By the opening band’s third song most of the 200 or so audience members had turned around to gawk at me. The telltale signs of what passed for whispering in the midst of a punk set were readily apparent; mouths behind cupped hands shouting into the ears of neighboring concertgoers, looks of open-mouthed astonishment cast back in my direction. There was no doubt in my mind that I had been outed.

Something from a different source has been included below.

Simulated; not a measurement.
{"material": "amorphous Ti₀.₉P₀.₁O₂.₀₅ on GaN", "family": "amorphous insulators on GaN and silicon carbide", "design": {"channel": "GaN", "host": "Ti", "guest": "P", "share": 0.1, "nitrogen": 0}, "what": "one periodic stack of amorphous Ti₀.₉P₀.₁O₂.₀₅ and GaN(0001), with two interfaces", "formula": "Ga120Ti32H18N120O83P4", "method": "Quenched from the melt with the learned potential PET-MAD, and partly relaxed in r²SCAN with the channel's inner planes held. The barriers use this stack's line-up, HSE06 edges for the channel, and dielectric-dependent PBE0 edges for the vibrating glass. The channel is two mirrored halves, whose backs are capped with hydrogen and face each other across a gap.", "check_against_measurements": {"summary": "Barriers for holes were compared with 18 photoemission values from three groups, mostly of simple oxides on GaN. A change of insulator within one group's values was 0.63 eV off, against 1.03 eV for predicting no change, but among the metal oxides alone it was hardly better than predicting no change. Barriers for electrons failed the same check (1.6 eV off, no better than no change), and oxynitrides, the interface's own dipole and the other properties are unchecked.", "properties": {"barrier for holes": {"bar": "missed, with an error in a change of 0.63 eV, where 0.5 was allowed and predicting no change gives 1.03", "least_change_taken_as_resolved": "0.65 eV"}}, "failed": {"barrier for electrons": "an error in a change of 1.63 eV, against a bar of 0.50 and 1.60 for predicting no change"}}, "known_limit": "Against 12 measured cases on GaN and SiC, ten of this method's conduction edges were within about 0.8 eV, as often high as low. MgO's was about 3 eV too low, and that of an oxide of Al and Ti 1.5 eV too high. So a change in the barrier for electrons between insulators was no better than predicting none.", "caveats": ["By our own rule, a cell is partly crystallised if its cations' strongest Bragg peak is over half a perfect crystal's. Glassy ones have 0.15 to 0.4 of it, and some lie between.", "The hybrid's gaps of these glasses can miss those of real films by about 2 eV either way. Silica's is 9.9 eV against a measured 8.9 (Afanas'ev and Stesmans, 2000), and MgO's barriers on GaN are 2.3 eV for holes and 0.1 for electrons, against a measured 1.2 and 2.8 (Supardan and colleagues, 2019)."], "against_photoemission": "This very pair wasn't compared. In the check's TiO₂ on GaN, the insulator's conduction edge over the channel's valence edge is 0.53 eV above one group's measured value, and the barrier for holes is 0.34 eV above one group's measured value. This design may miss by another amount.", "quench_ps": 13.8, "partly_crystallised": false, "strongest_bragg_peak_of_the_cations": 0.223, "barriers_ev": {"electrons": 1.096, "holes": 0.861}, "r2scan_gap_at_one_k_point_ev": 2.199, "largest_force_left_ev_angstrom": 0.262, "structure_from_learned_potential": {"lattice_angstrom": [[9.567, 5.524, 0.0], [-9.567, 5.524, 0.0], [0.0, 0.0, 45.531]], "sites_fractional": [["Ga", 0.0023, 0.5044, 0.6175], ["Ga", 0.1693, 0.8337, 0.6181], ["Ga", 0.0004, 0.9996, 0.6136], ["Ga", 0.1687, 0.3322, 0.6136], ["Ga", 0.3348, 0.6668, 0.6136], ["Ga", 0.3293, 0.162, 0.6159], ["Ga", 0.5012, 0.5047, 0.6145], ["Ga", 0.6714, 0.836, 0.6154], ["Ga", 0.4975, 0.9965, 0.6182], ["Ga", 0.6538, 0.3326, 0.621], ["Ga", 0.8282, 0.6623, 0.6147], ["Ga", 0.8357, 0.1659, 0.6166], ["N", 0.1672, 0.669, 0.6018], ["N", 0.3331, 0.9969, 0.602], ["N", 0.1658, 0.1637, 0.6007], ["N", 0.334, 0.5007, 0.5999], ["N", 0.5039, 0.8346, 0.6022], ["N", 0.4946, 0.3325, 0.6022], ["N", 0.6684, 0.6701, 0.6007], ["N", 0.8351, 0.0023, 0.6003], ["N", 0.666, 0.1692, 0.6058], ["N", 0.8276, 0.4916, 0.6034], ["N", 0.9997, 0.8298, 0.6028], ["N", 0.0004, 0.3361, 0.6033], ["Ga", 0.1663, 0.6672, 0.5592], ["Ga", 0.3331, 0.9989, 0.5595], ["Ga", 0.1671, 0.1662, 0.5584], ["Ga", 0.3339, 0.5003, 0.5581], ["Ga", 0.5011, 0.8342, 0.5593], ["Ga", 0.4998, 0.333, 0.5595], ["Ga", 0.667, 0.6675, 0.5585], ["Ga", 0.8334, 0.0004, 0.5584], ["Ga", 0.6663, 0.1676, 0.5609], ["Ga", 0.8319, 0.4974, 0.5601], ["Ga", 0.0005, 0.8325, 0.5594], ["Ga", 0.9997, 0.334, 0.5597], ["N", 0.0, 0.5, 0.5451], ["N", 0.1667, 0.8333, 0.5451], ["N", 0.0, 0.0, 0.5451], ["N", 0.1667, 0.3333, 0.5451], ["N", 0.3333, 0.6667, 0.5451], ["N", 0.3333, 0.1667, 0.5451], ["N", 0.5, 0.5, 0.5451], ["N", 0.6667, 0.8333, 0.5451], ["N", 0.5, 0.0, 0.5451], ["N", 0.6667, 0.3333, 0.5451], ["N", 0.8333, 0.6667, 0.5451], ["N", 0.8333, 0.1667, 0.5451], ["Ga", 0.0, 0.5, 0.5021], ["Ga", 0.1667, 0.8333, 0.5021], ["Ga", 0.0, 0.0, 0.5021], ["Ga", 0.1667, 0.3333, 0.5021], ["Ga", 0.3333, 0.6667, 0.5021], ["Ga", 0.3333, 0.1667, 0.5021], ["Ga", 0.5, 0.5, 0.5021], ["Ga", 0.6667, 0.8333, 0.5021], ["Ga", 0.5, 0.0, 0.5021], ["Ga", 0.6667, 0.3333, 0.5021], ["Ga", 0.8333, 0.6667, 0.5021], ["Ga", 0.8333, 0.1667, 0.5021], ["N", 0.1667, 0.6667, 0.4881], ["N", 0.3333, 1.0, 0.4881], ["N", 0.1667, 0.1667, 0.4881], ["N", 0.3333, 0.5, 0.4881], ["N", 0.5, 0.8333, 0.4881], ["N", 0.5, 0.3333, 0.4881], ["N", 0.6667, 0.6667, 0.4881], ["N", 0.8333, 1.0, 0.4881], ["N", 0.6667, 0.1667, 0.4881], ["N", 0.8333, 0.5, 0.4881], ["N", 0.0, 0.8333, 0.4881], ["N", 1.0, 0.3333, 0.4881], ["Ga", 0.1667, 0.6667, 0.4451], ["Ga", 0.3333, 1.0, 0.4451], ["Ga", 0.1667, 0.1667, 0.4451], ["Ga", 0.3333, 0.5, 0.4451], ["Ga", 0.5, 0.8333, 0.4451], ["Ga", 0.5, 0.3333, 0.4451], ["Ga", 0.6667, 0.6667, 0.4451], ["Ga", 0.8333, 1.0, 0.4451], ["Ga", 0.6667, 0.1667, 0.4451], ["Ga", 0.8333, 0.5, 0.4451], ["Ga", 0.0, 0.8333, 0.4451], ["Ga", 1.0, 0.3333, 0.4451], ["N", 0.0, 0.5, 0.431], ["N", 0.1667, 0.8333, 0.431], ["N", 0.0, 0.0, 0.431], ["N", 0.1667, 0.3333, 0.431], ["N", 0.3333, 0.6667, 0.431], ["N", 0.3333, 0.1667, 0.431], ["N", 0.5, 0.5, 0.431], ["N", 0.6667, 0.8333, 0.431], ["N", 0.5, 0.0, 0.431], ["N", 0.6667, 0.3333, 0.431], ["N", 0.8333, 0.6667, 0.431], ["N", 0.8333, 0.1667, 0.431], ["Ga", 0.0, 0.5, 0.3881], ["Ga", 0.1667, 0.8333, 0.3881], ["Ga", 0.0, 0.0, 0.3881], ["Ga", 0.1667, 0.3333, 0.3881], ["Ga", 0.3333, 0.6667, 0.3881], ["Ga", 0.3333, 0.1667, 0.3881], ["Ga", 0.5, 0.5, 0.3881], ["Ga", 0.6667, 0.8333, 0.3881], ["Ga", 0.5, 0.0, 0.3881], ["Ga", 0.6667, 0.3333, 0.3881], ["Ga", 0.8333, 0.6667, 0.3881], ["Ga", 0.8333, 0.1667, 0.3881], ["N", 0.1667, 0.6667, 0.374], ["N", 0.3333, 1.0, 0.374], ["N", 0.1667, 0.1667, 0.374], ["N", 0.3333, 0.5, 0.374], ["N", 0.5, 0.8333, 0.374], ["N", 0.5, 0.3333, 0.374], ["N", 0.6667, 0.6667, 0.374], ["N", 0.8333, 1.0, 0.374], ["N", 0.6667, 0.1667, 0.374], ["N", 0.8333, 0.5, 0.374], ["N", 0.0, 0.8333, 0.374], ["N", 1.0, 0.3333, 0.374], ["H", 0.3333, 1.0, 0.3516], ["H", 0.1667, 0.1667,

And it brought back all the old (and not getting any younger) insecurities. Just what was I doing, anyway? Who did I think I was? Didn’t I know that rock ‘n roll was the purview of the young, and that my receding hairline and hearing aid looked absurd in the context of a punk show? “Hope I die before I get old” the ancient wankers known as The Who had once sung, but I had not followed the script, nor had I chosen to just f-f-fade away. And now they were talkin’ about my degeneration.

The moment—or, more correctly, the uncomfortable, seemingly interminable three hours—passed. We picked a winner, and the young critics and the old critic were united in their opinions. One band was happy, four bands were upset. The bands battled, and to the victor went the spoils.

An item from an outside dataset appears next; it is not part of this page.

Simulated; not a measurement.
{"material": "amorphous Al₀.₉Sc₀.₁O₁.₅ on GaN", "family": "amorphous insulators on GaN and silicon carbide", "design": {"channel": "GaN", "host": "Al", "guest": "Sc", "share": 0.1, "nitrogen": 0}, "what": "one periodic stack of amorphous Al₀.₉Sc₀.₁O₁.₅ and GaN(0001), with two interfaces", "formula": "Al45Ga120Sc5H18N120O84", "method": "Quenched from the melt with the learned potential PET-MAD, and partly relaxed in r²SCAN with the channel's inner planes held. The barriers use this stack's line-up, HSE06 edges for the channel, and dielectric-dependent PBE0 edges for the vibrating glass. The channel is two mirrored halves, whose backs are capped with hydrogen and face each other across a gap.", "check_against_measurements": {"summary": "Barriers for holes were compared with 18 photoemission values from three groups, mostly of simple oxides on GaN. A change of insulator within one group's values was 0.63 eV off, against 1.03 eV for predicting no change, but among the metal oxides alone it was hardly better than predicting no change. Barriers for electrons failed the same check (1.6 eV off, no better than no change), and oxynitrides, the interface's own dipole and the other properties are unchecked.", "properties": {"barrier for holes": {"bar": "missed, with an error in a change of 0.63 eV, where 0.5 was allowed and predicting no change gives 1.03", "least_change_taken_as_resolved": "0.65 eV"}}, "failed": {"barrier for electrons": "an error in a change of 1.63 eV,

I don’t think I’ll ever do it again. Aside from the discomfort, the experience helped me crystallize why I do this in my rock ‘n roll dotage: I still love the music. I can no more imagine “giving it up” than I can imagine that I will stop reading, or stop watching films. As long as I can hear, I will choose to listen. And if I didn’t hear five “winners” that night, I still heard two or three. The pity, and the injustice, is that we could only select one.

The process is no more refined than it was when Mr. Archer was picking winners back at the Worthington Swimming Pool. There are no formulas, and much of it is intuitive, imprecise, and highly debatable. What is not debatable—for me, and for many others—is the sheer pleasure of hearing a well-written, well-played, well-performed song come together on a stage, the lightning-in-a-bottle instant where impeccable craft and passionate spontaneity spark and ignite.

I’m not sure there is, or should be, an award for that. It happens, and whenever and however often it happens, the only proper response is gratitude. There is something of God in it every time.

Driving home the next day, feeling old and tired, that’s what stayed with me.

The metaphor was all wrong. It wasn’t a battle. It was a celebration.